The Justice Department is considering bringing gun tracking bracelets into federal gun control efforts, Attorney General Eric Holder said Friday.
Holder told a House appropriations subcommittee that the DOJ wants to “explore” gun tracking bracelets and other technological innovations as part of its gun violence prevention programs, the Free Beacon reports.
“I think that one of the things that we learned when we were trying to get passed those common sense reforms last year, Vice President Biden and I had a meeting with a group of technology people and we talked about how guns can be made more safe,” he told the budget subcommittee. “By making them — either through fingerprint identification, the gun talks to a bracelet or something that you might wear — [so that] guns can be used only by the person who is lawfully in possession of the weapon.”

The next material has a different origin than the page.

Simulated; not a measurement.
{"formula": "Sr3YRhO6", "space_group": "R-3c", "property": "relaxed structure and formation energy", "method": {"name": "r²SCAN", "program": "dft", "known_error": "On oxides and halides in our tests, it missed measured formation enthalpies by 0.07 eV per atom and volumes by 1% on average. Its competing phases and elements may have used any of our builds. Put on one zero, their energies agreed within 0.13 meV per atom in nine of ten, but about one magnetic run in fifty ended in another state."}, "notes": ["A learned potential took the relaxation's first steps, and DFT finished it. No distortion of lower symmetry was looked for, except any that an order of spins or orbitals brings, so the crystal may be unstable against one.", "The hull is built from a list of measured and predicted phases of these elements, in the same method. Most of those were relaxed by a learned potential and then loosely by DFT, which in a few left the potential's cell as it was.", "In our tests the cohesive energies of 22 transition metals missed by 0.4 eV per atom on average, and a compound carries its elements' errors in proportion.", "The formation energy is relative to fcc Sr (ferromagnetic in r²SCAN, unlike the real metal; the moments lower that metal by about 8 meV per Sr atom), hcp Y (ferromagnetic in r²SCAN, unlike the real metal; the moments lower that metal by about 40 meV per Y atom), fcc Rh and O₂ molecules.", "Our list of phases has no other structure of this formula, so none was compared.", "In our tests on compounds of Rh, Ir, Pd, Pt or Au with oxygen or a halogen, the gap in r²SCAN was typically 30 to 50% narrower than HSE06's, which may itself be too wide."], "values": {"formation_energy_eV_per_atom": -2.82, "energy_above_hull_meV_per_atom": 0, "cohesive_energy_eV_per_atom": 5.73, "band_gap_eV": 2.63, "gap_is_direct": false, "least_direct_gap_eV": 2.69, "density_g_per_cm3": 5.85, "volume_Å3_per_atom": 14.21, "magnetic_order": "none", "dimensions_of_bonding": 3, "is_polar": false, "nearest_neighbours_Å": {"Rh–O": 2.08, "Y–O": 2.27, "Sr–O": 2.52}, "neighbours": {"Sr": "8 O at 2.52 to 2.73 Å", "Y": "6 O at 2.27 Å [YO₆ trigonal prism]", "Rh": "6 O at 2.08 Å [RhO₆ octahedron, angles 87 to 93°]", "O": "1 Rh at 2.08 Å, 1 Y at 2.27 Å and 4 Sr at 2.52 to 2.73 Å"}, "shortest_distances_of_other_pairs_Å": {"Y–Rh": 2.83, "Sr–Rh": 3.24, "Sr–Y": 3.61, "Sr–Sr": 3.63}, "lowest_mixture_of_other_formulas": [{"formula": "Sr4RhO6", "space_group": "R-3c", "share_of_atoms": 0.75, "formation_energy_eV_per_atom": -2.512, "structure_is_from": "the Materials Project"}, {"formula": "Y2O3", "space_group": "Ia-3", "share_of_atoms": 0.227, "formation_energy_eV_per_atom": -3.871, "structure_is_from": "the Materials Project"}, {"formula": "Rh", "share_of_atoms": 0.023}], "energy_above_that_mixture_meV_per_atom": -56}, "structure": {"cell": {"a": 9.775, "c": 11.335}, "sites": [["Sr", "18e", 0.3696, 0, 0.25], ["Y", "6a", 0, 0, 0.25], ["Rh", "6b", 0, 0, 0], ["O", "36f", 0.0226, 0.179, 0.3877]], "relaxed_in": "r²SCAN", "before_relaxation": {"source": "a calculated one from the Materials Project", "space_group": "R-3c", "cell": {"a": 9.88, "c": 11.454}, "sites": [["Sr", "18e", 0.3687, 0, 0.25], ["Y", "6a", 0, 0, 0.25], ["Rh", "6b", 0, 0, 0], ["O", "36f", 0.0224, 0.1792, 0.3873]]}}, "notes_on_the_results": {"notes": ["Through its 8 O, Sr shares faces with 4 Sr and 2 Rh, edges with 4 Sr and 3 Y, and corners with 4 Sr, 2 Y and 2 Rh. Through its 6 O, Y shares faces with 2 Rh, edges with 9 Sr, and corners with 6 Sr. Through its 6 O, Rh shares faces with 6 Sr and 2 Y, and corners with 6 Sr.", "The relaxed crystal is itself among the listed phases, one from the Materials Project, and the Materials Project or the COD lists a sample in its space group.", "No moments survive from a start with parallel spins.", "The band gap is indirect, from the zone-boundary point k = (0.5, 0.5, 0) to a point near k = (0.48, 0.05, 0.25). The least direct gap lies at the zone-boundary point k = (0.5, 0.5, 0). Here k is in the reciprocal axes of the conventional cell."]}, "run_times": {"relaxation_and_ground_state": ["The learned potential PET-MAD, first guess at the structure, which DFT may not use (22 atoms): 8 s on 4 vCPUs (AMD EPYC).", "r²SCAN single point, 2 runs (22 atoms): 10 s (128 k-points) and 12 s (32 k-points, spin-polarised) on 4 vCPUs (AMD EPYC).", "r²SCAN relaxation (22 atoms, 32 k-points, 4 steps): 14 s on 4 vCPUs (AMD EPYC).", "r²SCAN single point with band energies, 3 runs (22 atoms, 32 k-points): from 6 s (bands at 43 k-points) to 7 s (bands at 37 k-points) on 16 vCPUs (AMD EPYC), summing to 19 s.", "Together these used 8.0 vCPU-minutes."]}}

“It’s those kinds of things that I think we want to try to explore so that we can make sure that people have the ability to enjoy their Second Amendment rights, but at the same time decreasing the misuse of weapons that lead to the kinds of things that we see on a daily basis,” Holder said.
The DOJ budget proposal for fiscal year 2014 includes $2 million of an overall $382.1 million allotted to gun safety for “Gun Safety Technology” grants. Winning technologies would have to be, according to the proposal, “proven to be reliable and effective.”
Such technology would include GPS trackers and fingerprint sensors that would make gun owners and their weapons easier to track.
The National Rifle Association has already spoken out against electronic bracelets and similar technology, writing last year: “We are opposed to government mandates that require the use of expensive, unreliable features, such as grips that would read your fingerprints before the gun will fire.”